Please answer these questions from the text on histories of European integration.
1. Among which three politicians did a common language help to build up trust, according to Judt?
2. Which event of 1973 is an important dividing line for Elvert and Judt?
3. How many different periods do Dinan's chapters distinguish, and between which years?

▸ **Extracted text**:

***

There is an interesting transatlantic (or trans-channel) divide about the importance of the idea of Europe – about Europe as a political project. Arguing in the tradition of Walter Lipgens[9] Elvert conceives of European integration as the project of postwar European leaders attached to a federalist finalité politique (p. 1). Judt and Dinan agree that “Monnet’s flights of fancy notwithstanding” (Judt, p. 158), European integration was clearly not a project, but a contingent outcome based on converging national interest. Instead, the ECSC was a tool, a “political vehicle in economic guise, a device for overcoming Franco-German hostility” (ibid.).
However, interests are only part of the story. Dinan additionally stresses the importance of the “right” combinations of individuals and ideas (such as Delors and the Single Market), and the long-term effects of institutions, recurrent interaction (such as in the Franco-German tandem under the Elysée Treaty) and networks (pp. 323-324). Judt highlights a network of postwar Christian democrats, their pre-1918 transnational experiences and the knowledge of a common language that helped to build up trust among politicians like De Gasperi, Schuman and Adenauer (p. 157). Research on such transnational networks is surely a promising route to follow, especially because it reaches beyond the at times sterile interest-ideas-divide.[10]
3. Periods of European integration
The periodisation of European integration history that the authors suggest overlaps in many respects: 1950/52 – the founding of the ECSC is recognised as a new departure by all three authors. 1973 – the first enlargement – is an important dividing line for Elvert as well as for Judt. All three of them also agree on the importance of the changes of 1989. As a result of the divergent interpretative frameworks discussed above, however, the authors’ interpretations differ in respect to the 1970s and 1980s.
Judt’s periodisation is oriented towards the entire history of Postwar Europe. The immediate “Post-War” until 1953, when the Cold War started, was followed by “Prosperity and its Discontents 1953–1971”. This boom of not even “vingt glorieuses” turned into “Recessional 1971–1989”, which characterised the 1970s and 1980s. In “After the fall 1989–2005” he recounts the coming back together of Europe after the end of Communism.
In each of these chapters, he also covers European integration history which he at times divides up differently.
Elvert distinguishes only three partially overlapping periods and focuses on different aspects within the respective periods. The founding years (Gründungsphase) of the Communities included the years between
1952 and 1973, i.e. from the founding of the ECSC until the first enlargement. Given that his book is about three times as long as Elvert’s, Dinan’s chapters distinguish eight different periods between
1945 and 2004. The first chapter covers the immediate postwar situation, the activities of the European movement, and first attempts at integration up until the Schuman Declaration of May 1950. The second chapter describes the establishment of the three Communities until 1958.

***

▸ **Source material**:
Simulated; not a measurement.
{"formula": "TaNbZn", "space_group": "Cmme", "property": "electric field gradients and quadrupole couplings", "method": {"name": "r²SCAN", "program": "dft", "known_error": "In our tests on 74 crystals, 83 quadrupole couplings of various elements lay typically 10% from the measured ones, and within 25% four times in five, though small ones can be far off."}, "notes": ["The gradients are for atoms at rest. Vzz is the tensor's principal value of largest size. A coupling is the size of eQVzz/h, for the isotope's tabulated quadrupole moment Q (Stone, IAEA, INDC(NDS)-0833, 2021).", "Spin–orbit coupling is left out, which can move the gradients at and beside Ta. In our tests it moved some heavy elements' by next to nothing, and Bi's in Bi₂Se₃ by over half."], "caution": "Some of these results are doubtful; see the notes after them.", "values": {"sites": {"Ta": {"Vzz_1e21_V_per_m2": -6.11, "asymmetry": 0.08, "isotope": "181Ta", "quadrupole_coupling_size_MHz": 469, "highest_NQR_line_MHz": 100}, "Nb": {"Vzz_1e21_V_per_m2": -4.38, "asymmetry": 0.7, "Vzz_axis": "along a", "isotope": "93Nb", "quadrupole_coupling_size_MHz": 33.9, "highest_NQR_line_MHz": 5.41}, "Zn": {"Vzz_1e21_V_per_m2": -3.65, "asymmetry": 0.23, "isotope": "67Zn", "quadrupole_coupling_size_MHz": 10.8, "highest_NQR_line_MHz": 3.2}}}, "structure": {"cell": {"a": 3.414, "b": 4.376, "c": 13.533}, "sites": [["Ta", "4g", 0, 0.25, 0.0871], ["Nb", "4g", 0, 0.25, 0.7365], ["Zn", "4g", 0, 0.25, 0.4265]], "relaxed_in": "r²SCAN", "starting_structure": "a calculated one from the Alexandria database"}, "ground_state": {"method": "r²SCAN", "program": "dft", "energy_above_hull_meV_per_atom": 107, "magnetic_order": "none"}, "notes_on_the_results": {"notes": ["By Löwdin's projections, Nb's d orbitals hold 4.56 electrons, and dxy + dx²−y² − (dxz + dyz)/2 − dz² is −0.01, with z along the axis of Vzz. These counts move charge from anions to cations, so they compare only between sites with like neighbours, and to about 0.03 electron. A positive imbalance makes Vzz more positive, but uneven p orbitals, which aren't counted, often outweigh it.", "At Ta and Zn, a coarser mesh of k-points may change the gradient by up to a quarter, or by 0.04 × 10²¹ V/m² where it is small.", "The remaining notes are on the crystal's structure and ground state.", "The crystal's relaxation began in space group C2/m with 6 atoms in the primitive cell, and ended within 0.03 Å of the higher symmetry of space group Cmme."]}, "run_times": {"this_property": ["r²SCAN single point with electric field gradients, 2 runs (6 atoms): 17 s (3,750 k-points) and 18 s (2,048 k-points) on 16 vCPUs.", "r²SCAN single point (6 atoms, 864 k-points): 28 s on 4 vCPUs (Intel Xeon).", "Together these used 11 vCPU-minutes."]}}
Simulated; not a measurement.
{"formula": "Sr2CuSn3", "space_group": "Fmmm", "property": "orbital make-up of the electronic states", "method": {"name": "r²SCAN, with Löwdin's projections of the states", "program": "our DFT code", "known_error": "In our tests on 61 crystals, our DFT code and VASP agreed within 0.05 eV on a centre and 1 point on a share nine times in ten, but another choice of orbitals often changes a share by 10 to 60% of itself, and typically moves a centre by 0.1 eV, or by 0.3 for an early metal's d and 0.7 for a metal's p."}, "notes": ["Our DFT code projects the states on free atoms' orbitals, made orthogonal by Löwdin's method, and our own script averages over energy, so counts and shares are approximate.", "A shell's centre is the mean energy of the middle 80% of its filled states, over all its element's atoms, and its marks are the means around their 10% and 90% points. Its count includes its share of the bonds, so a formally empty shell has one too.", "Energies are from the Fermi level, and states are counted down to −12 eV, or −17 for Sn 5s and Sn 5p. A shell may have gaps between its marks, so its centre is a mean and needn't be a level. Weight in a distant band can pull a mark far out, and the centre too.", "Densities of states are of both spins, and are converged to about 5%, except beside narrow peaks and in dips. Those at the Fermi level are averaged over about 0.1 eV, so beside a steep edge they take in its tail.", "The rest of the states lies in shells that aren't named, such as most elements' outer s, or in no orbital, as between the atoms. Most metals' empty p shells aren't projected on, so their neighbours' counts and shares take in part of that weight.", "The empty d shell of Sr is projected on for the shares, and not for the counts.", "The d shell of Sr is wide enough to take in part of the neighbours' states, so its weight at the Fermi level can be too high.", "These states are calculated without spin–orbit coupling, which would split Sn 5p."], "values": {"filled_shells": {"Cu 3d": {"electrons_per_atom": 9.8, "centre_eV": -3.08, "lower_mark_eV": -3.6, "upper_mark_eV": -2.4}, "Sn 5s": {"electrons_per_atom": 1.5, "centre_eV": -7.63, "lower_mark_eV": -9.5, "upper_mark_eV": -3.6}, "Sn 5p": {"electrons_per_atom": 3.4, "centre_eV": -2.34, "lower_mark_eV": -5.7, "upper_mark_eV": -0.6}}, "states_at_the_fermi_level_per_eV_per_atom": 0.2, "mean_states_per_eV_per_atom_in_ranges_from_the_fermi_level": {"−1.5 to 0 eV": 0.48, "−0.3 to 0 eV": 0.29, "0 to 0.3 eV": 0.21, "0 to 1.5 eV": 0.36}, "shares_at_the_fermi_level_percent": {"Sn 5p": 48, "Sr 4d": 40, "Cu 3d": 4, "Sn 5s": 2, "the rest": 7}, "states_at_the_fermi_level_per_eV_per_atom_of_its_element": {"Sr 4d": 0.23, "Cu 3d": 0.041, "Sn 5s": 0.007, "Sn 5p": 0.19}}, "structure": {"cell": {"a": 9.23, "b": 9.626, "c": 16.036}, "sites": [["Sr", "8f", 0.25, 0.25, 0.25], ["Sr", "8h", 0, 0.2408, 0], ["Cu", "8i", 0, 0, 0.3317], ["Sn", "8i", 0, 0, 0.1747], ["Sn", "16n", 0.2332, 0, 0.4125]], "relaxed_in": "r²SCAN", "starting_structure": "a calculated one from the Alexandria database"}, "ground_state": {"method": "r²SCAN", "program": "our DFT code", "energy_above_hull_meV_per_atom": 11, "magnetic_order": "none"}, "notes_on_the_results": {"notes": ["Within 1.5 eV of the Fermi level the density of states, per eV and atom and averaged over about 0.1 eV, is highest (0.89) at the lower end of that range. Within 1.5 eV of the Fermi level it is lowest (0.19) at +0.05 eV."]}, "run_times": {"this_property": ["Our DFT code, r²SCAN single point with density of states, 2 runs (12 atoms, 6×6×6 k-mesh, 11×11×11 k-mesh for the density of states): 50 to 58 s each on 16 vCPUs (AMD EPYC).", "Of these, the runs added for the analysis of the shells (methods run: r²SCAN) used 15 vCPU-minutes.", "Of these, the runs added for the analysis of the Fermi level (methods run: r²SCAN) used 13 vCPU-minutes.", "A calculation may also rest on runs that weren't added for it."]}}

***

▸ **Completed task**:
1. De Gasperi, Schuman and Adenauer.
2. The first enlargement.
3. Eight, between 1945 and 2004.